What isn’t in the marketing paraphernalia of the film is the inspiration brought by his flash-backs to the anti-colonial struggle against the British led by his Kikuyu people — and it was no polite British affair.  Since the Anglo-American alliance of  the Second World War the “book” on the British, greatly enhanced by the BBC-PBS alliance, has them as genteel, kind, tea-sipping cousins. Nary a bad bone among them. If this is true now — and reports of British army behavior in Iraq would suggest not– it was certainly not in the days of the British Empire, and certainly not as it ended in blood and rebellion.

We may know something of the liberation of India in 1947 at the end of decades of agitation, made soft by the aura of Mahatma Gandhi.  We know next to nothing about the rising of the Mau-Mau faction of the Kikuyu tribe and the bloody warfare from 1952 to 1960 and the eventual independence of Kenya in December 1963.   Neither do many in contemporary Kenyan society, according to the movie.  The First Grader gives us some sense of these events, and the divisions in Kenyan society that persist to this day.  Even the wonderful teacher, Ms. Jane Obinchu [Naomie Harris], who fights the department of education and her own husband to retain Maruge in the class, heatedly tells him that her own parents were British loyalists in the struggle.

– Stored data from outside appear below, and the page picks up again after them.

[HSE06] InGaZnO4 (space group No. 10), Al_Ga-N_O pair, ordered cation arrangement, most stable geometry at each charge q (remark: not checked against measurements): relaxation volume (charge +2, Fermi level at the valence band top) = 10.5 Å³, relaxation volume (charge +2, Fermi level at the conduction band bottom) = 17.9 Å³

Calculated properties

* epsilon-Ag3Sn (space group Pmmn), +4.5% biaxial strain in the (010) plane, other dimensions held: PBEsol electronic DOS in a window of about ±0.2 eV centered on the Fermi energy 0.290 states/eV per atom, mean in-plane stress σ∥ (positive = tensile) 7.475 GPa
* Nd2O2Se (space group P-3m1), +2% biaxial strain in the (0001) plane, other dimensions held: PBEsol electronic DOS in a window of about ±0.2 eV centered on the Fermi energy 5.150 states/eV per atom, near-EF spin polarization 100 %, maximum local spin moment 3.028 Bohr magnetons
* K2TeBrF6 (space group Fm-3m): r2SCAN electronic DOS in a window of about ±0.2 eV centered on the Fermi energy 0.382 states/eV per atom
* Cu2GePAs (space group No. 99), constrained to the Cu2PbPAs lattice: PBE (remark: doubtful) electronic DOS in a window of about ±0.2 eV centered on the Fermi energy 0.469 states/eV per atom
* fcc Ir (space group Fm-3m): PBEsol electronic DOS in a window of about ±0.2 eV centered on the Fermi energy 0.903 states/eV per atom, ⟨vF⟩ 7.988 10⁵ m/s, Hill shear modulus 242.6 GPa, polycrystalline Young's modulus (Hill) 602.2 GPa, elastic modulus C11 643.5 GPa, elastic modulus C12 259.3 GPa [experimental value: shear modulus 209 GPa (fcc), Young's modulus 528 GPa (fcc, 293 K), C11 590 GPa (fcc), C12 242 GPa (single crystal, 300 K)]
* Ni2GaAl2 (space group P3m1): revPBE electronic DOS in a window of about ±0.2 eV centered on the Fermi energy 0.269 states/eV per atom
* PdReTe4 (space group No. 164), pressure: 6 GPa: rev-vdW-DF2 electronic DOS in a window of about ±0.2 eV centered on the Fermi energy 0.881 states/eV per atom
* Nb3Rh (space group Pm-3n): PBEsol electronic DOS in a window of about ±0.2 eV centered on the Fermi energy 0.765 states/eV per atom
* Fe2Co3Cu3 (space group No. 99), (001) biaxial strain, ε∥ = +3.6%, ε⊥ = 0: PBE electronic DOS in a window of about ±0.2 eV centered on the Fermi energy 0.850 states/eV per atom, near-EF spin polarization -62.13 %, maximum local spin moment 2.816 Bohr magnetons, mean in-plane stress σ∥ (positive = tensile) 10.16 GPa
* PtCo3Sn2Si2 (space group No. 6): WC electronic DOS in a window of about ±0.2 eV centered on the Fermi energy 0.576 states/eV per atom
* L12 CuNi3: LDA (remark: doubtful) electronic DOS in a window of about ±0.2 eV centered on the Fermi energy 1.229 states/eV per atom, ⟨vF⟩ 2.556 10⁵ m/s, near-EF spin polarization -45.66 %
* Cr3PtN (space group Pm-3m): PBEsol electronic DOS in a window of about ±0.2 eV centered on the Fermi energy 1.362 states/eV per atom, near-EF spin polarization 5.59 %, maximum local spin moment 0.328 Bohr magnetons
* PrRu2Si2 (space group No. 139): PBE electronic DOS in a window of about ±0.2 eV centered on the Fermi energy 1.198 states/eV per atom, near-EF spin polarization 58.68 %, maximum local spin moment 1.939 Bohr magnetons [experimental value: ordered moment 2.7 μB (for Pr, roughly, at 4.5 K)]
* SnSeTe (space group P63mc): rev-vdW-DF2 electronic DOS in a window of about ±0.2 eV centered on the Fermi energy 0.616 states/eV per atom
* RuCu (space group C2/m): LDA electronic DOS in a window of about ±0.2 eV centered on the Fermi energy 0.844 states/eV per atom, ⟨vF⟩ 3.276 10⁵ m/s
* PtCoAl4 (space group No. 123): PBE electronic DOS in a window of about ±0.2 eV centered on the Fermi energy 0.478 states/eV per atom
{"formula": "monoclinic ZnSnGeO5", "sg": "C2/c", "xc": "r²SCAN", "average volume per atom [Å^3/atom]": 13.0}
{"formula": "orthorhombic Ba2SrPd", "sg": "Immm", "xc": "GGA-PBEsol", "average volume per atom [Å^3/atom]": 45.4}
{"formula": "rutile tungsten dioxide", "sg": "P42/mnm", "xc": "GGA-PBEsol", "average volume per atom [Å^3/atom]": 11.0, "observed": "WO2 (P21/c): volume 11.09 Å³/atom (diffraction)"}
{"formula": "SrLaAsS", "sg": "R3m", "xc": "GGA-PBEsol", "average volume per atom [Å^3/atom]": 27.9}
{"formula": "LaRhPdSi2", "sg": "I-4m2", "xc": "GGA-PBEsol", "average volume per atom [Å^3/atom]": 17.3}
{"formula": "NiAgCu2", "sg": "R3m", "xc": "MACE-MPA-0 (machine-learned potential)", "average volume per atom [Å^3/atom]": 13.4}
{"formula": "monoclinic Ge3SiO8", "sg": "P2/m", "xc": "MACE-MPA-0+D3(BJ) (machine-learned potential)", "average volume per atom [Å^3/atom]": 9.1}
{"formula": "orthorhombic KNa2P", "sg": "Pmmn", "xc": "r²SCAN+D3(BJ)", "average volume per atom [Å^3/atom]": 26.8}
{"formula": "La5Ga4Al", "sg": "P4/mmm", "xc": "r²SCAN", "average volume per atom [Å^3/atom]": 27.0}
{"formula": "monoclinic HfSSe", "sg": "P21/m", "xc": "LDA", "average volume per atom [Å^3/atom]": 22.0}
{"formula": "laurionite-type HPbOI", "xc": "SevenNet-0 (machine-learned potential)", "average volume per atom [Å^3/atom]": 23.0, "observed": "volume 21.56 Å³/atom (diffraction)"}
{"formula": "Al2PAs", "sg": "Pca21", "xc": "HSE", "average volume per atom [Å^3/atom]": 19.9}
{"formula": "Pb2SnSTeSe", "sg": "Cm", "xc": "GGA-PBEsol", "average volume per atom [Å^3/atom]": 28.4}
{"formula": "tetragonal Au5AgSb", "sg": "P4/mmm", "xc": "r²SCAN", "average volume per atom [Å^3/atom]": 19.7}
{"formula": "tetragonal MgY2Sc", "sg": "P4/mmm", "xc": "r²SCAN", "average volume per atom [Å^3/atom]": 28.6}
{"formula": "Ag3Hg2In3Se8", "sg": "P-4", "xc": "HISS", "average volume per atom [Å^3/atom]": 28.1}
{"formula": "orthorhombic CuAgMoTe4", "sg": "P222", "xc": "r²SCAN+rVV10", "average volume per atom [Å^3/atom]": 30.0}
{"formula": "Zr2Ti2MoC4", "sg": "Cm", "xc": "MACE-MPA-0 (machine-learned potential)", "average volume per atom [Å^3/atom]": 12.6}
{"formula": "Ca3InO", "sg": "Pm-3m", "xc": "GGA-PBEsol", "average volume per atom [Å^3/atom]": 22.5}
{"formula": "monoclinic TaNb3Se3S3", "sg": "Pm", "xc": "BEEF-vdW", "average volume per atom [Å^3/atom]": 19.6}
{"formula": "tetragonal Zr8MoWGe6", "sg": "I-42m", "xc": "BEEF-vdW", "average volume per atom [Å^3/atom]": 18.7}
{"formula": "monoclinic Ba2GaSe", "sg": "P21/m", "xc": "r²SCAN", "average volume per atom [Å^3/atom]": 37.2}
{"formula": "trigonal FeCo4", "sg": "P-3m1", "xc": "r²SCAN", "average volume per atom [Å^3/atom]": 11.0}
{"formula": "tetragonal Ti2Ni2Al", "sg": "P4/mbm", "xc": "PET-OMat-S (machine-learned potential)", "average volume per atom [Å^3/atom]": 14.0}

Computed values

HSE06 with spin-orbit coupling where it matters, over all directions predicts that Sb2SeS2 (space group No. 62) (carriers: electrons) has a CBM effective mass of 0.41 m₀. LDA gives pyrite-type copper ditelluride a G of 28 GPa and a tensile modulus of 75 GPa. G₀W₀@r2SCAN (with r2SCAN's spin-orbit coupling added) gives KBiP2S6 (space group P21) a computed lowest direct energy gap at the G0W0 level including spin–orbit interaction of 2.96 eV and a computed E_g,dir − E_g (G0W0+SOC) of 0.18 eV. GW (G₀W₀@r2SCAN) predicts that Bi3S4Cl (space group P21/m) (start: r²SCAN) has a computed bandgap energy of 2.3 eV. r2SCANh predicts that Hf2TiO6 (space group No. 29) has a cell volume per atom of 11 Å³/atom. PBEsol gives zinc-blende beryllium telluride a G of 41 GPa and a tensile modulus of 100 GPa. r2SCAN gives PtAlO4 (space group No. 109) a net magnetization of 0.2 μB/atom. Boltzmann equation in r2SCAN predicts that Zn3BeS4 (space group No. 215) (temperature: 300) has a mean κ_lat at T = 300 K obtained by solving the phonon Boltzmann equation with r2SCAN force constants of 18.13 W/mK, a smallest principal value of the lattice thermal conductivity tensor at 300 K calculated with the r²SCAN functional of 18.1 W/mK, a r2SCAN Boltzmann-transport lattice thermal conductivity anisotropy (highest/lowest direction) at 300 K of 1.00, a ⟨Γ/ω⟩ (phonon BTE, r2SCAN, 300 K) of 0.80 % and a ratio of coherence conductivity κ_c to total lattice thermal conductivity κ_L at 300 K (BTE with the r2SCAN functional) of 1.00 %.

Formula, Space group, System, Theory, Remark, Result, observed
cadmium telluride, No. 61, "(110) surface, 9.0-Å-thick slab", DFT-LDA, doubtful: it includes the strain energy of another functional's geometry, surface formation energy 0.4 J m⁻², -
zinc-blende BeS, F-43m, -, HSE06 hybrid DFT, -, theoretical energy band gap 4.1 eV, band gap = 5.5 eV
ZrBaAs2O8, No. 147, "Si at the As position, 1/6 substitution", r²SCAN+D3(BJ), -, total spin magnetic moment of the cell 1 μB; highest spin moment of any atom 0.445 μB, -
PtAg2, P2/m, "(001) surface, 12.3 Å film", EAM (force field), -, surface formation energy 1.6 J m⁻², -
Nb2TiPtS8, No. 156, "W at the Nb position (site 2 of 2), 1/8 substitution", HISS, -, density of electronic states g(E) within roughly 0.4 eV on either side of the Fermi level 0.264 states/eV per atom, -
Pd3PtW2, -, "(110) slab, ~9 Å thick, indexed on the ordered crystal's axes", rev-vdW-DF2, -, density of electronic states g(E) within roughly 0.2 eV on either side of the Fermi level 0.593 states/eV per atom, -
BaCaAl4Se4Te4, C222, -, DFT-LDA, -, cell volume per atom 29 Å³/atom, -
Co5Ti3, No. 55, "neutral vacant Ti site (10-fold site), supercell of 32 atoms", r2SCAN meta-GGA, doubtful: two programs disagree under PBEsol, total spin magnetic moment of the cell 17.75 μB, -
Co5Ni3, Cmmm, -, r2SCAN meta-GGA, -, net spin moment 1.4 μ_B/atom, -
InGeS3, -, two-dimensional (2D) nanosheet, r²SCAN+SOC, -, ionization potential 6.6 eV, -
WMoS3Se, C2/m, "sheet, 2 layers", r²SCAN+rVV10, -, ionization potential 5.8 eV, -
Cu3Ag2, No. 166, "(10-11) surface, 4.7-Å-thick slab", r²SCAN+D4, -, work function φ 4.4 eV, -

Experimentally, S (Fddd) has a band gap of 2.6 eV (300 K). HSE06 predicts that sulphur (S) (Pm3̄m) has a theoretical band gap of 0.00 eV.
HSE06 gives Sr2LaNbO6 (C2/m) a theoretical band gap of 4.72 eV.
HSE06+D3 predicts that C2H8ClN5O (P-1) (at 2 GPa) has a theoretical band gap of 5.75 eV.
HSE06+D3(BJ) gives MoSnS2Se2 (R3m) (at 3 GPa) (remark: doubtful) a theoretical band gap of 0.41 eV.
r2SCAN+rVV10 predicts that strontium bromide (SrBr₂) (R3̄m) has a theoretical band gap of 4.86 eV.
HISS predicts that As₂LaPd₂Sr (Imm2) has a theoretical band gap of 0.00 eV.
evGW0@r2SCAN gives Se₄TeZr (C2/m) (-1.5% equibiaxial strain in (100)) a theoretical band gap of 1.08 eV.
HSE06 gives CoNi₃Si₄V₄ (Pmm2) (under an applied pressure of 6 GPa) a theoretical band gap of 0.00 eV.
HSE06+D3(BJ) gives Nb₃S₈Ti (P3̄m1) (-3% equibiaxial strain in (0001)) a theoretical band gap of 0.00 eV.
GAM gives NbTaW₅ (Fmm2) a theoretical band gap of 0.00 eV.
HSE06 predicts that Ga₂GeMgO₆ (R3) (at the lattice parameters of MgGa₂SnO₆) has a theoretical band gap of 4.10 eV.
In the lab, CdCl2 (R-3m) shows a band gap of 6.4 eV (single crystal, near-normal-incidence reflectance). HSE06 predicts that CdCl2 (R-3m) has a theoretical band gap of 4.82 eV.
AM05 predicts that Co₂Ge₃RhSc₃ (Amm2) has a theoretical band gap of 0.00 eV.
HSE12s predicts that NbSe₃TeZr (Pm) (-1.5% equibiaxial strain in (001)) has a theoretical band gap of 0.00 eV.
HISS gives C6H4ClNO2 (P-1) (at 4.5 GPa) a theoretical band gap of 4.54 eV.
HSE06 predicts that O₅Ti₄ (I4/m) (+1% equibiaxial strain in (100)) has a theoretical band gap of 0.00 eV.
PBEsol predicts that Fe₃Ir₈ (C2/m) (strained +2.25% in shear between [001] and [010]) has a theoretical band gap of 0.00 eV.
GW (G0W0 from PBEsol) predicts that Mg₂PbTe₄Zn (Pm) (+1% [100] uniaxial strain) has a theoretical band gap of 1.18 eV.
HSE06 gives ordered Mg₀.₄Zn₀.₆S₀.₂Se₀.₈ (R3m) (-1.5% equibiaxial strain in (101̄0)) a theoretical band gap of 2.72 eV.
r²SCAN predicts that AsC₂Ti₃ (P6₃/mmc) has a theoretical band gap of 0.00 eV.
M06-SX predicts that BrCl₃Ta (C2/m) has a theoretical band gap of 2.43 eV.
r²SCAN predicts that C₄MoNb₂Ta (Cm) (strained +3.6% in shear between [100] and [010]) has a theoretical band gap of 0.00 eV.
BLYP gives F₆LiTiTl (P312) a theoretical band gap of 3.77 eV.
HSE12 predicts that KTlCl4 (I41/a) (+4.5% biaxial strain in the (100) plane) has a theoretical band gap of 4.22 eV.
Measurements on PbO2 (β, P42/mnm) find an optical gap of 1.7 eV. HSE12 predicts that fluorite-type lead(IV) oxide has a theoretical band gap of 0.00 eV.
r2SCAN+D3(BJ) gives C₇F₅N (Pc) a theoretical band gap of 3.94 eV.
mBJ predicts that PtS₆Zr₂ (P3̄1m) has a theoretical band gap of 1.85 eV.
SCAN gives GaLi₂Se₄Tl (I4̄2m) (strained +1.5% in shear between [001] and [110]) a theoretical band gap of 0.97 eV.
HSE06 predicts that N₃NbSr₃ (Cmcm) (at the lattice parameters of Ca₃NbN₃) has a theoretical band gap of 1.38 eV.
PBEsol+SOC gives CaGe₄LaMn₄ (P4/mmm) a theoretical band gap of 0.00 eV.
LDA gives As₂BiGa (R3m) a theoretical band gap of 0.00 eV.
HSE06 predicts that Rh₄Si₆Y (I4̄2m) has a theoretical band gap of 0.00 eV.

First-principles data

| compound | space group | case | method | result | expt. |
|---|---|---|---|---|---|
| CaSnF6 | #148 | - | r²SCAN+rVV10 | crystallographic density D_x 3.78 g/cm3; E_hull (compound itself excluded from the hull) -71 meV/atom; cohesive energy E_c 4.69 eV atom⁻¹ | - |
| Ga2S3 | #45 | - | r²SCAN | volume 22.7 A^3/atom | Ga2S3 (Cc): volume 21.34 Å³/atom (294 K, diffraction) |
| NbFe10Co16Ni8Ga13 | #25 | - | r²SCAN | shear modulus μ 81 GPa; modulus of elasticity in tension 212 GPa | - |
| Pb7GdTh7CmCl48 | P3 | - | r²SCAN+rVV10 | volume 30.8 A^3/atom | - |
| YHfNi2 | Amm2 | - | r²SCAN | bulk modulus 110 GPa | - |
| LuTa3O9 | Pmc21 | - | r²SCAN | crystallographic density D_x 8.52 g/cm3; E_hull (compound itself excluded from the hull) 18 meV/atom; cohesive energy E_c 7.41 eV atom⁻¹ | - |
| Na2HgSiS4 | I-4 | - | r²SCAN | magnetic moment per atom 0.00 μB per atom | - |
| CdGa2O4 spinel | - | - | DD-RSH-CAM with spin-orbit coupling | theoretical DD-RSH-CAM direct–fundamental gap difference E_g,dir − E_g 0.07 eV | - |
| Zn(NO3)2 | Pa-3 | - | HSE06 | theoretical band gap E_g 5.67 eV | - |
| FeSi-type RuSi | #198 | temperature: 300, doping: 20 | r²SCAN | n-type N_v*K* at 300 K and a carrier density of 10²⁰ cm⁻³ 14.3; best-to-worst-axis S²σ ratio at 300 K, at the electron concentration that maximises the best-axis S²σ 1.0; complexity factor (p-type, 10²⁰ carriers/cm³, 300 K) 2.9; thermoelectric power factor (PF) anisotropy ratio, best/worst axis, with hole doping optimised for the best axis (T = 300 K) 1.0 | - |
| Tl2Al(BO3)3 | #15 | - | r²SCAN+rVV10 | magnetic moment per atom 0.00 μB per atom | - |
| In31NbSe32 | R3m | - | r²SCAN+rVV10 | shear modulus μ 17 GPa; modulus of elasticity in tension 43 GPa | - |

While the sketch of the rising may be a first-grade rendition, favorable to the Mau-May version of a divisive civil war, it leaves no question as to British brutality and torture.  Maruge, even at 84, picking up the militancy of his youth, storms the state board of education, in defense of Ms Jane, who has been exiled to a small school some 300 miles away.  Taking the bureaucrats by surprise, he strips off his shirt to reveal the scars of whippings 50 years before.  He tells them “they cut off my toes!”  His wife and two children had been killed.

The other inspiration in these insipid  ideological days of wars on teachers in America, is that of the loving, smart, fighting teacher — handling a rural classroom of 50 children  and 84 year old Maruge.  Her taking him on as her teaching assistant to side-step his banishment as a student is a fine piece of resistance, and is repaid by his ability to engage and help the children.  The love of learning and endearing behavior of the children are inspiring.   An absolutely wonderful child-led rebellion drives off her replacement after she is sent into exile and sets the stage for her return.

An of course the main inspiration is the old man’s iron-willed determination to read and write, his painful attempts to draw the letters and remember their names — his terror of a pencil sharpener, which is simply the final reason among many you should see this movie, and be inspired multiple times.